If you haven’t read my pervious post Deep into the Abyss give it a read. This is a sequel to that post.
I’m sitting under the shadow of the tree on your gravestone, murmuring under my breath the rhymes you taught me when I was four. This is a special day, for me as well as you.
I sometimes wonder,
How many birthdays you have spent like this, waiting for me?
Maybe the answer was buried the same day, you died. And there it lies inside your tomb secure from the outside world. Protected by your warm embrace.
Haven’t you realize the only footsteps you hear beside your tomb have grown up over the years?
And the toddler, whom you once held his gentle hands and helped him to stand up, can now run faster than many.
On some days I have this creepy sensation that in some corner of this graveyard behind a tombstone you are hiding underneath your shroud, trying to memorize as much of me as you can. The broad smile on your translucent face speaks volumes of stories unspoken.
Closing my eyes, I bathe in your memories and feel the sunlight filtering through the leaves dancing on my face. I could feel you warmth radiating from inside the tomb and for a few seconds could imagine you looking at me through the tombstone shading tears the same way as I’m.

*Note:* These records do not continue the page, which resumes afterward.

Simulation summary

Sn2PbSi5 (space group Cm), Bi_Pb, 1 in 4; LDA; electronic density of states near the Fermi level (within about 0.4 eV) 0.158 states/eV per atom
ordered Mg0.25Zn0.75S (space group P-43m); MACE-MPA-0 (machine-learned potential); ΔE_mix vs. F-43m ZnS and F-43m MgS 8.825 meV atom⁻¹
BeCd2SSe2 (space group Imm2); HSE06@PBE; calculated smallest direct gap 1.917 eV
SnSi2Ge3 (space group P1), Al_Si (site 4 of 4), 1 in 12; PBEsol; a 4.036 Å; lattice parameter b 8.135 Å; length of lattice vector c 9.086 Å; average bond length at the dopant site (4 nearest neighbors) 2.497 Å; ΔV_atom/V_atom 0.301 %
Na3In2CoO6 (space group C2/m), (010) slab, 9.4 Å film; r2SCAN; average nearest-neighbor distance 2.083 Å; slab thickness d between the centres of the outermost atoms 7.762 Å; shortest interatomic distance d_min 1.938 Å
Sn2SeSO8, sheet; optB88-vdW (remark: doubtful); valence band maximum below the vacuum level 8.19 eV
Ta2MoSi6 (space group C222), (001) slab, 13.1 Å film; PBE; WF 4.12 eV
In2NAs (space group R3m), (11-20) slab, 7.7 Å film; PET-OMAD-S (machine-learned potential); surface formation energy 0.38 J/m^2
Simulation summary

compound & symmetry & case & functional & surface energy σ [J m⁻²] \\
\hline
Mo4N3 & C2/m & (100) surface & r2SCAN & 1.81 \\
In$_{4}$PdLa(150) surface & Cmcm, #63 & - & r2SCAN & 0.84 \\
RhYGe$_{2}$(100) surface & Immm, #71 & - & r2SCAN & 1.50 \\
NbAsO4 & Pnna & (010) surface & r2SCAN & 0.00 \\
MgZn7In8P8S8 & P1 & (111) surface & r2SCAN & 0.70 \\
La3PdCu3 & Imm2 & (001) surface & r2SCAN & 0.62 \\
lanthanum heptatantalate (LaTa$_{7}$O$_{19}$) & P-6c2, #188 & (10-12) facet & r2SCAN & 1.29 \\
orthorhombic lanthanum titanium trioxide(001) surface & - & - & r2SCAN+rVV10 & 1.42 \\
Ga$_{3}$Pt$_{2}$Ba(130) surface & Cmcm, #63 & - & r2SCAN & 0.87 \\
ZrSeCl(001) surface & Pmmn, #59 & - & r2SCAN+rVV10 & 0.14 \\
Pb$_{2}$GaSb(112) surface & I-42d, #122 & - & r2SCAN+rVV10 & 0.47 \\
Sn$_{2}$Cu$_{9}$Y(210) surface & P4/mbm, #127 & - & r2SCAN & 1.42 \\
GaNi$_{2}$Ti$_{2}$(112) surface & P4$_{2}$/mnm, #136 & spin polarization neglected & r2SCAN & 2.10 \\
Be$_{2}$Mn(11-22) surface & P6$_{3}$/mmc, #194 & - & r2SCAN & 2.68 \\
Sb$_{2}$AsTe(02-21) surface & R-3m, #166 & - & r2SCAN+rVV10 & 0.27 \\
SnBeAsP(010) surface & Cc, #9 & - & r2SCAN & 0.89 \\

Calculated properties

| Crystal | System | Method | Remark | min E_seg vs. interstitial solute in bulk Si (E_seg < 0: segregation favored) [eV] |
|---|---|---|---|---|
| interstitial Cu at the Σ5 (001) twist grain boundary in diamond-cubic Si | charge state +1, single solute atom in a 1.48 nm² boundary cell | DD-PBE0 | not checked against measurements; no finite-size charge correction | -0.63 |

I caress my hands over the worn out tombstone —— the delicate build and the curved out impression on your engraved name, pulls me back to that day when your estranged husband brought me here for the first time. I never came in terms with the reality, not even today.
So many days, I have searched for you in the dark corners of our house, waiting for the slightest hope that never ignited. Yet you presence was so evident. So close as if everything felt like a bad dream.
I have stood up against innumerable gales in these twenty years after you have left me. But every time when the vigorous agony had hit me hard, how much I longed for you to hold me, just the same way you did when I was a toddler.
Perhaps someday I will meet you again in a different place at a different time, when you can embrace me in a tight hug never ever letting me go out of your sight again.